= How to complete this task =
According to the summary of the Gemma 4 release, which license does the model family use?
[[ Excerpted passage, beginning ]]
Summary: Matthew Berman — Google Drops Gemma 4
Matthew Berman covers the Gemma 4 release. Key takeaway: Google achieved state-of-the-art open-source performance at unusually small parameter counts, making high-quality local inference accessible on consumer hardware.
Model Family
| Model | Type | Params | Context | Notes |
|---|---|---|---|---|
| E2B | Dense, edge | 2B effective | 128K | Native audio; mobile/edge |
| E4B | Dense, edge | 4B effective | 128K | Native audio; mobile/edge |
| 27B | MoE | 4B active / 26B total | 256K | Thinking model |
| 31B | Dense | 31B | 256K | Thinking model; #3 open model worldwide |
“Effective” parameter count: smaller models use per-layer embeddings (PLE) to maximize efficiency — the embedding tables are large but used only for fast lookups, so inference is cheaper than the raw parameter count implies.
Performance
- 31B ranked #3 open model on Arena AI text leaderboard (behind GLM5 and Kimmy K2.5, both of which are multi-hundred-billion-parameter models)
- Comparable ELO to Qwen 3.5 (397B params / 17B active) at a fraction of the size
- MMLU 85.2%, AME 2026 89%, LiveCodeBench 80%, GPQA Diamond 84.3%
- Perfect tool-calling scores across all four model sizes (Tool Call 15 benchmark)
Capabilities
- All sizes: multimodal (video + images), variable resolution, OCR and chart understanding
- E2B/E4B: native audio input for speech recognition
- All sizes: native function calling, structured JSON output, agentic workflow support
- License: Apache 2.0 (commercially permissive)
[[ Excerpted passage, end ]]
[[ Given information, beginning ]]
Relaxed structures: CoPb on amorphous Al2O3

The learned potential PET-MAD made the oxide and the electrode by melting and quenching. DFT then relaxed the atoms toward forces of 0.1 eV/Å.

A periodic stack of oxide and electrode (Al58Co30O87Pb29), relaxed in r2SCAN:
204
Lattice="10.5 0 0 0 10.5 0 0 0 27.6666" pbc="T T T"
Al 9.751 3.49 0.34
O 1.777 6.09 0.452
O 6.785 5.846 0.592
Al 0.131 6.511 0.611
O 1.036 3.377 0.985
O 4.147 1.842 1.093
O 8.942 2.047 1.123
O 3.978 4.757 1.127
O 9.696 5.104 1.238
O 6.539 0.352 1.329
O 6.388 3.365 1.293
O 2.348 9.729 1.269
Al 4.756 0.026 1.387
Al 9.815 0.514 1.509
Al 7.262 1.896 1.668
Al 7.133 9.156 1.669
O 0.134 7.866 1.807
Al 4.717 3.314 1.912
Al 2.674 5.701 1.882
O 5.353 8.762 1.86
O 0.731 1.192 2.223
O 8.811 9.765 2.299
Al 6.825 6.049 2.354
Al 1.684 8.511 2.356
O 2.947 7.332 2.605
O 7.65 7.611 2.558
Al 1.201 3.036 2.724
Al 2.294 0.518 2.804
Al 9.42 4.876 2.983
O 4.062 0.17 3.075
Al 9.29 8.065 3.079
O 1.97 4.797 3.243
O 7.7 4.759 3.201
Al 4.585 7.806 3.156
O 5.343 6.211 3.289
O 7.295 1.99 3.384
O 2.481 2.155 3.559
O 10.172 3.417 3.582
O 5.154 3.566 3.6
O 9.756 6.375 3.693
O 1.443 9.653 3.711
Al 6.942 3.543 4.287
Al 4.683 4.925 4.697
O 4.649 8.677 4.682
Al 4.736 10.455 4.734
O 9.527 0.748 4.817
Al 7.771 1.101 4.838
O 9.72 8.494 4.79
Al 9.932 2.501 5.14
Al 2.166 5.298 5.067
Al 0.206 9.916 5.057
O 6.343 0.291 5.235
O 3.631 6.328 5.216
Al 2.613 2.354 5.327
Al 9.918 6.782 5.416
O 8.194 2.79 5.482
O 3.3 3.956 5.494
O 6.233 4.677 5.546
O 3.459 0.805 5.744
O 0.977 2.571 5.849
O 0.891 6.057 5.861
Al 4.321 7.7 6.167
O 8.576 6.28 6.349
Al 6.937 6.013 6.392
O 0.977 10.051 6.553
O 5.747 7.066 6.899
Al 2.612 10.23 6.968
O 3.492 8.798 7.172
Pb 10.462 7.076 9.043
Pb 7.42 8.335 9.109
Pb 0.046 3.45 9.246
Pb 2.635 1.525 9.264
Pb 8.875 0.573 9.697
Pb 2.543 5.572 10.052
Pb 2.471 8.894 10.328
Pb 5.547 0.152 10.644
Pb 7.521 3.402 10.591
Co 0.764 0.594 11.036
Co 10.117 8.953 11.059
Pb 4.463 3.374 11.222
Pb 8.455 6.399 11.393
Pb 5.251 7.228 11.397
Co 1.619 2.876 11.55
Co 0.109 4.772 11.72
Co 7.886 9.332 11.842
Co 9.808 2.339 11.933
Co 2.932 0.871 12.035
Co 0.762 7.092 11.963
Co 7.48 1.123 12.52
Co 2.216 4.961 12.682
Co 9.688 0.069 12.766
Co 3.896 9.426 12.943
Co 2.826 7.257 12.99
Co 1.388 9.346 12.981
Co 8.715 4.101 13.154
Co 4.947 1.318 13.257
Co 9.672 8.237 13.343
Co 6.486 3.158 13.428
Co 1.004 1.375 13.485
Co 7.293 7.801 13.457
Co 6.109 9.79 13.478
Co 2.909 2.802 13.647
Co 6.82 5.561 13.671
Co 0.504 3.6 13.771
Co 9.12 1.994 14.181
Co 5.031 7.742 14.178
Co 2.851 0.394 14.421
Co 8.25 9.97 14.435
Pb 4.304 5.106 14.456
Pb 0.783 6.146 14.758
Co 6.915 1.309 14.871
Co 2.8 8.553 14.938
Pb 0.257 9.714 15.641
Pb 8.341 7.103 15.698
Pb 4.514 2.084 15.846
Pb 7.839 3.966 15.829
Pb 0.955 2.398 16.287
Pb 6.086 9.562 16.393
Pb 4.256 7.072 17.007
Pb 8.547 1.112 17.236
Pb 2.959 10.229 17.322
Pb 3.061 4.206 17.732
Pb 1.216 7.167 17.751
Pb 9.86 4.568 18.193
Pb 8.839 8.553 18.347
Pb 6.011 2.983 18.4
Pb 6.961 5.998 18.499
O 2.204 3.867 20.369
O 3.494 8.667 20.825
O 6.847 5.109 20.95
Al 8.481 4.383 21.014
O 6.527 10.184 21.113
O 8.022 2.609 21.288
Al 2.237 5.34 21.279
O 9.121 8.3 21.26
Al 1.406 2.72 21.387
O 1.316 6.901 21.427
O 10.301 3.56 21.464
Al 4.947 9.284 21.477
O 0.441 1.175 21.649
O 6.007 7.762 21.554
Al 7.526 8.754 21.663
Al 6.916 1.306 21.84
O 3.884 5.671 21.811
Al 5.625 6.022 21.77
Al 10.139 7.19 22.101
Al 2.552 8.081 22.141
Al 9.458 2.017 22.222
O 9.301 5.618 22.192
O 5.557 1.988 22.565
O 2.53 1.934 22.664
O 8.375 0.666 22.806
O 1.498 9.283 22.908
Al 1.441 0.538 22.963
O 1.658 4.768 22.964
O 4.393 9.993 22.955
Al 10.38 4.513 23.168
Al 4.111 2.215 23.44
O 7.508 8.697 23.45
O 6.005 5.962 23.564
O 3.097 7.262 23.648
O 9.891 2.88 23.734
Al 3.168 5.411 23.738
O 4.278 3.942 23.904
O 10.368 7.465 23.93
Al 6.453 7.544 24.242
Al 8.203 10.177 24.263
Al 5.883 4.429 24.496
Al 0.732 8.977 24.546
O 0.663 0.344 24.563
O 7.269 3.332 24.559
Al 4.966 10.184 24.555
O 9.708 5.056 24.822
O 6.625 0.189 24.906
O 4.181 1.259 24.995
O 5.105 8.433 24.995
Al 9.306 6.7 25.219
Al 9.085 3.392 25.259
O 9.353 9.268 25.289
Al 7.028 1.795 25.455
O 3.038 5.752 25.499
Al 3.53 7.517 25.467
O 8.745 1.395 25.55
O 7.492 6.95 25.57
O 2.15 8.776 25.862
Al 10.443 0.97 26.095
O 5.592 4.799 26.208
O 0.091 2.846 26.427
O 3.296 3.306 26.691
Al 4.356 1.779 26.82
O 6.054 2.304 26.759
O 1.693 1.003 26.88
O 8.385 3.889 26.901
Al 3.912 5.143 26.925
O 9.861 7.259 26.863
O 4.567 7.008 26.991
Al 9.058 8.879 26.986
Al 6.375 7.134 27.099
Al 1.741 2.743 27.182
Al 2.531 9.983 27.182
O 4.247 10.43 27.234
Al 6.719 4.139 27.411
O 9.956 10.317 27.528
O 7.437 8.572 27.636

A periodic stack of oxide and electrode (Al58Co30O87Pb29), relaxed in r2SCAN:
204
Lattice="10.5 0 0 0 10.5 0 0 0 28.2015" pbc="T T T"
O 5.915 3.403 0.087
Al 2.603 5.697 0.134
O 8.73 4.419 0.215
Al 0.05 0.343 0.293
Al 5.495 1.686 0.339
O 6.178 5.889 0.28
O 3.724 1.242 0.493
O 2.659 4.01 0.531
O 1.458 9.706 0.696
Al 3.29 9.991 0.657
O 0.75 5.943 0.833
Al 2.422 2.401 0.871
Al 0.87 7.781 0.911
Al 7.103 4.535 0.992
Al 5.414 7.444 1.033
O 9.53 8.18 1.14
Al 9.864 5.12 1.392
O 3.826 6.491 1.417
O 4.67 9.261 1.524
O 9.881 0.989 1.796
O 5.955 1.276 1.993
O 8.568 6.034 2.215
O 7.779 9.617 2.425
O 6.363 7.485 2.5
O 1.666 7.677 2.548
Al 6.016 10.029 2.538
O 1.991 2.142 2.597
O 7.088 3.978 2.643
O 10.435 3.959 2.573
Al 8.212 7.847 2.584
Al 0.218 2.235 2.777
Al 3.013 6.453 3.022
Al 8.923 0.277 3.256
Al 6.332 2.527 3.377
O 2.38 4.878 3.59
Al 7.79 5.374 3.73
O 7.557 1.301 3.915
O 4.596 2.82 3.909
Al 0.781 8.229 3.946
Al 2.763 3.061 4.033
O 9.897 9.327 4.069
O 5.604 9.435 4.142
O 10.067 1.429 4.169
Al 0.527 4.824 4.172
O 8.036 7.271 4.319
Al 5.818 7.52 4.268
O 3.946 7.241 4.379
O 6.132 5.706 4.5
O 9.189 4.75 4.659
O 0.589 6.61 4.696
O 1.942 9.143 4.887
O 1.115 3.303 5.004
O 6.72 3.166 5.279
O 3.109 1.659 5.459
Al 7.63 1.596 5.727
Al 0.073 2.033 5.731
Al 4.793 2.378 5.712
Al 2.435 0.09 5.843
Al 3.092 8.029 5.757
Al 6.094 4.713 5.949
Al 9.816 9.713 5.917
Al 5.605 9.763 5.882
O 8.354 0.04 6.134
Al 7.931 7.305 6.106
O 6.327 8.107 6.122
O 5.87 0.992 6.172
O 0.701 0.426 6.337
Al 9.015 4.466 6.414
O 3.87 9.546 6.365
O 9.068 2.667 6.455
Al 0.482 6.747 6.549
O 4.674 3.929 6.588
O 9.586 8.011 6.557
O 7.567 5.553 6.682
O 2.085 7.259 6.895
O 10.347 5.271 7.114
Pb 3.15 3.739 8.734
Pb 5.564 1.767 9.515
Pb 0.841 10.255 9.983
Pb 10.493 2.865 10.087
Pb 3.167 8.003 10.227
Pb 8.256 0.388 10.569
Pb 4.92 5.456 10.591
Pb 0.594 6.009 10.695
Pb 7.857 4.445 10.798
Pb 6.056 8.731 11.284
Pb 3.537 0.505 11.585
Pb 2.449 3.869 12.055
Pb 5.978 2.454 12.468
Pb 8.639 7.116 12.451
Co 9.851 4.219 12.748
Pb 1.135 8.683 12.671
Co 3.301 6.456 12.795
Pb 0.426 1.479 12.989
Co 5.837 6.504 12.994
Co 4.041 8.673 13.372
Co 0.983 5.999 13.61
Co 4.646 4.532 13.68
Co 7.238 4.555 13.745
Pb 7.934 0.33 13.765
Co 3.387 2.214 14.024
Co 4.982 0.336 14.119
Co 6.266 8.67 14.245
Co 8.847 2.91 14.545
Co 2.641 10.393 14.458
Co 0.934 3.859 14.646
Co 9.404 5.404 14.697
Co 4.649 6.886 14.912
Co 2.317 7.685 14.901
Co 2.82 5.313 14.954
Co 7.193 6.502 15.041
Co 6.093 2.406 15.171
Pb 9.549 8.466 15.401
Co 5.483 4.841 15.774
Co 4.193 9.04 15.808
Co 3.72 3.301 16.011
Co 0.722 6.224 16.04
Co 6.226 10.36 16.038
Co 7.65 4.152 16.112
Co 4.015 0.932 16.222
Pb 1.214 1.625 16.328
Co 9.994 4.007 16.553
Co 6.165 7.895 16.586
Co 8.78 6.234 16.818
Co 1.806 4.33 16.929
Pb 8.524 1.334 17.091
Pb 1.8 9.172 17.328
Pb 3.498 6.374 17.639
Pb 5.728 2.45 17.945
Pb 6.553 5.692 18.283
Pb 8.066 8.674 18.327
Pb 4.872 9.734 18.497
Pb 0.275 6.334 18.71
Pb 2.719 2.661 18.855
Pb 9.017 3.738 19.074
O 0.268 2.173 20.723
O 3.168 8.277 20.856
O 6.178 6.821 21.158
O 0.299 9.601 21.439
Al 10.114 0.794 21.511
O 5.732 3.421 21.463
O 1.474 4.665 21.492
Al 4.529 7.527 21.604
Al 5.744 5.105 21.712
Al 0.253 5.953 21.846
Al 1.822 8.762 21.799
O 9.277 7.091 21.897
O 8.59 0.052 21.977
O 4.103 5.703 21.997
Al 0.491 3.148 22.224
Al 7.537 6.945 22.315
Al 9.286 8.943 22.428
Al 2.93 4.392 22.554
O 1.369 7.176 22.573
O 6.302 0.759 22.885
Al 5.728 2.417 22.889
O 4.962 8.716 22.853
O 9.868 1.845 23.046
O 2.088 2.789 22.965
O 10.181 4.679 23.102
O 6.914 5.486 23.114
O 7.643 8.457 23.141
O 2.216 9.647 23.3
Al 8.131 1.271 23.366
O 4.347 3.277 23.738
Al 6.473 9.662 23.721
O 7.252 2.853 23.801
O 10.095 9.159 24.029
Al 3.909 9.395 24.108
O 2.721 5.223 24.189
Al 2.017 6.801 24.159
Al 2.959 1.982 24.305
O 3.907 0.583 24.515
Al 7.104 4.43 24.515
Al 0.997 10.188 24.472
O 7.849 0.206 24.827
Al 10.193 5.021 24.801
O 0.462 6.602 25.045
O 3.109 7.913 24.979
O 1.273 1.286 25.074
O 5.563 9.194 25.19
Al 3.876 4.387 25.268
O 8.53 4.877 25.456
Al 10.145 8.139 25.482
O 5.71 4.557 25.638
O 2.933 2.989 25.855
O 1.02 9.215 26.024
O 0.235 3.906 26.129
Al 1.311 2.506 26.328
Al 7.922 0.738 26.49
Al 2.522 8.451 26.535
O 8.935 7.727 26.572
O 8.502 2.281 26.722
Al 9.064 3.829 26.799
O 3.74 5.417 26.879
Al 5.567 9.503 26.87
O 6.254 0.612 27.309
Al 5.324 4.848 27.345
O 3.822 9.382 27.269
O 9.061 10.278 27.591
O 2.059 7.374 27.777
Al 8.426 8.602 27.934
O 1.061 1.782 27.966
O 6.568 8.486 28.008

A periodic stack of oxide and electrode (Al58Co30O87Pb29), relaxed in r2SCAN:
204
Lattice="10.5 0 0 0 10.5 0 0 0 27.9922" pbc="T T T"
O 4.228 5.037 0.038
O 4.899 2.099 0.069
O 10.438 7.083 0.248
O 6.18 10.048 0.247
O 7.058 3.821 0.3
Al 6.072 8.334 0.418
Al 5.373 3.781 0.541
O 0.675 1.368 0.675
Al 0.879 3.129 0.882
O 7.771 7.839 0.864
Al 2.731 5.019 1.019
Al 5.98 1.004 1.083
O 0.767 9.27 1.217
O 4.64 8.055 1.363
Al 8.186 3.276 1.475
O 7.666 1.522 1.679
O 2.482 3.364 1.702
O 9.938 3.648 1.769
O 1.942 6.291 1.964
Al 0.555 7.555 1.964
Al 1.068 0.284 2.071
O 5.045 3.807 2.342
O 4.999 1.171 2.576
O 6.348 6.561 2.743
O 9.511 6.644 2.659
Al 7.915 7.458 2.679
O 2.575 0.748 2.814
Al 3.628 2.526 2.782
Al 8.363 0.406 2.873
O 7.891 4.308 2.873
Al 4.816 7.472 2.966
O 10.136 0.397 3.078
O 7.769 9.241 3.138
Al 6.241 4.84 3.197
Al 9.619 4.905 3.275
Al 4.054 0.013 3.515
O 1.152 7.886 3.735
O 3.91 6.172 3.761
Al 2.09 6.278 3.794
O 0.774 5.03 4.049
O 4.619 8.918 4.027
O 3.072 3.088 4.421
O 8.165 1.009 4.506
O 7.811 7.298 4.766
Al 10.135 0.541 4.88
O 6.292 4.87 4.926
Al 7.823 9.023 4.961
O 4.047 0.748 5.098
O 0.109 2.212 5.103
O 9.088 4.746 5.155
Al 0.443 8.489 5.306
O 9.443 9.472 5.384
O 1.229 10.153 5.475
Al 1.621 3 5.561
Al 4.09 5.886 5.637
O 2.34 6.087 5.633
Al 7.704 5.807 5.661
Al 4.113 2.469 5.818
Al 0.624 5.622 5.85
Al 4.958 8.895 5.917
O 6.58 9.878 5.926
Al 7.217 1.179 5.99
Al 9.527 3.272 6.139
O 5.131 7.18 6.116
Al 2.724 0.205 6.234
O 5.872 2.324 6.166
O 10.462 7.137 6.25
Al 6.088 4.07 6.545
O 4.329 4.274 6.46
O 2.572 1.951 6.672
O 0.615 4.048 6.653
O 8.436 2.134 6.835
O 3.651 9.442 6.922
O 7.308 5.093 7.216
Pb 6.624 7.544 8.96
Pb 4.668 1.095 9.543
Pb 0.668 1.45 9.564
Pb 9.751 8.433 9.618
Pb 2.346 9.208 9.651
Pb 7.806 0.444 9.914
Pb 0.988 5.747 10.398
Pb 6.376 3.614 10.71
Pb 4.231 5.928 10.87
Pb 2.759 3.119 11.217
Pb 5.203 8.887 11.349
Pb 8.112 6.246 11.379
Pb 9.346 3.02 11.48
Co 2.459 7.866 11.971
Co 0.101 7.571 12.388
Pb 1.245 0.201 12.464
Pb 8.383 9.381 12.541
Pb 5.106 1.342 12.647
Co 10.029 5.321 12.968
Co 1.823 5.89 13.223
Co 1.226 3.591 13.419
Co 3.548 9.5 13.525
Co 7.317 2.87 13.558
Co 3.928 6.991 13.618
Co 9.025 1.183 13.738
Pb 5.852 5.178 13.823
Co 1.607 8.167 14.1
Co 2.772 1.871 14.338
Co 9.554 3.388 14.31
Co 3.349 4.335 14.333
Co 9.361 7.652 14.491
Co 10.341 9.879 14.637
Co 8.337 5.397 14.67
Co 6.812 0.927 14.816
Pb 6.034 8.446 14.827
Co 5.074 2.68 15.015
Co 0.273 5.837 15.113
Co 4.408 0.349 15.33
Co 0.572 1.759 15.282
Co 2.581 6.286 15.501
Co 2.009 10.266 15.48
Co 3.439 8.441 15.646
Co 8.21 9.698 15.601
Co 7.198 3.572 15.823
Co 1.536 3.914 15.793
Co 8.753 1.766 16.042
Co 0.723 8.031 16.196
Co 9.54 4.143 16.448
Pb 4.362 4.424 17.152
Pb 8.788 6.736 17.163
Pb 6.246 1.29 17.433
Pb 2.96 1.681 17.384
Pb 10.106 10.274 17.51
Pb 4.921 7.34 17.71
Pb 1.325 5.812 17.941
Pb 2.447 9.08 18.167
Pb 0.149 2.72 18.37
Pb 7.514 3.975 18.446
Pb 7.318 9.085 18.409
O 3.594 7.314 20.896
O 5.493 9.831 21.028
O 9.275 2.613 21.085
O 2.006 4.613 21.094
Al 2.323 6.258 21.358
Al 7.851 3.412 21.464
O 0.684 7.162 21.454
O 6.286 2.361 21.595
Al 4.296 8.729 21.622
O 1.217 1.803 21.743
O 8.074 5.302 21.7
O 2.728 9.701 21.767
Al 6.386 0.522 21.895
O 10.429 10.076 21.929
Al 9.418 6.534 21.978
Al 1.165 8.839 21.98
Al 9.98 1.395 22.071
Al 2.028 3.307 22.14
O 3.575 2.296 22.153
O 8.502 7.941 22.223
O 8.103 0.446 22.261
Al 2.541 0.825 22.388
Al 5.044 3.145 22.577
O 5.189 4.944 22.635
Al 8.926 9.492 22.727
Al 6.93 5.234 23.087
O 2.654 6.238 23.197
O 4.717 8.154 23.329
O 7.573 3.588 23.408
O 5.625 0.291 23.519
O 10.031 5.994 23.561
Al 4.424 6.357 23.682
O 1.128 8.45 23.732
O 10.076 2.071 23.814
O 1.932 0.54 24.04
O 2.016 3.458 23.972
Al 1.159 6.713 23.987
O 6.448 6.338 24.326
O 4.968 2.915 24.401
O 9.405 9.734 24.436
Al 8.65 2.772 24.6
[[ Given information, end ]]
= Task response =
Apache 2.0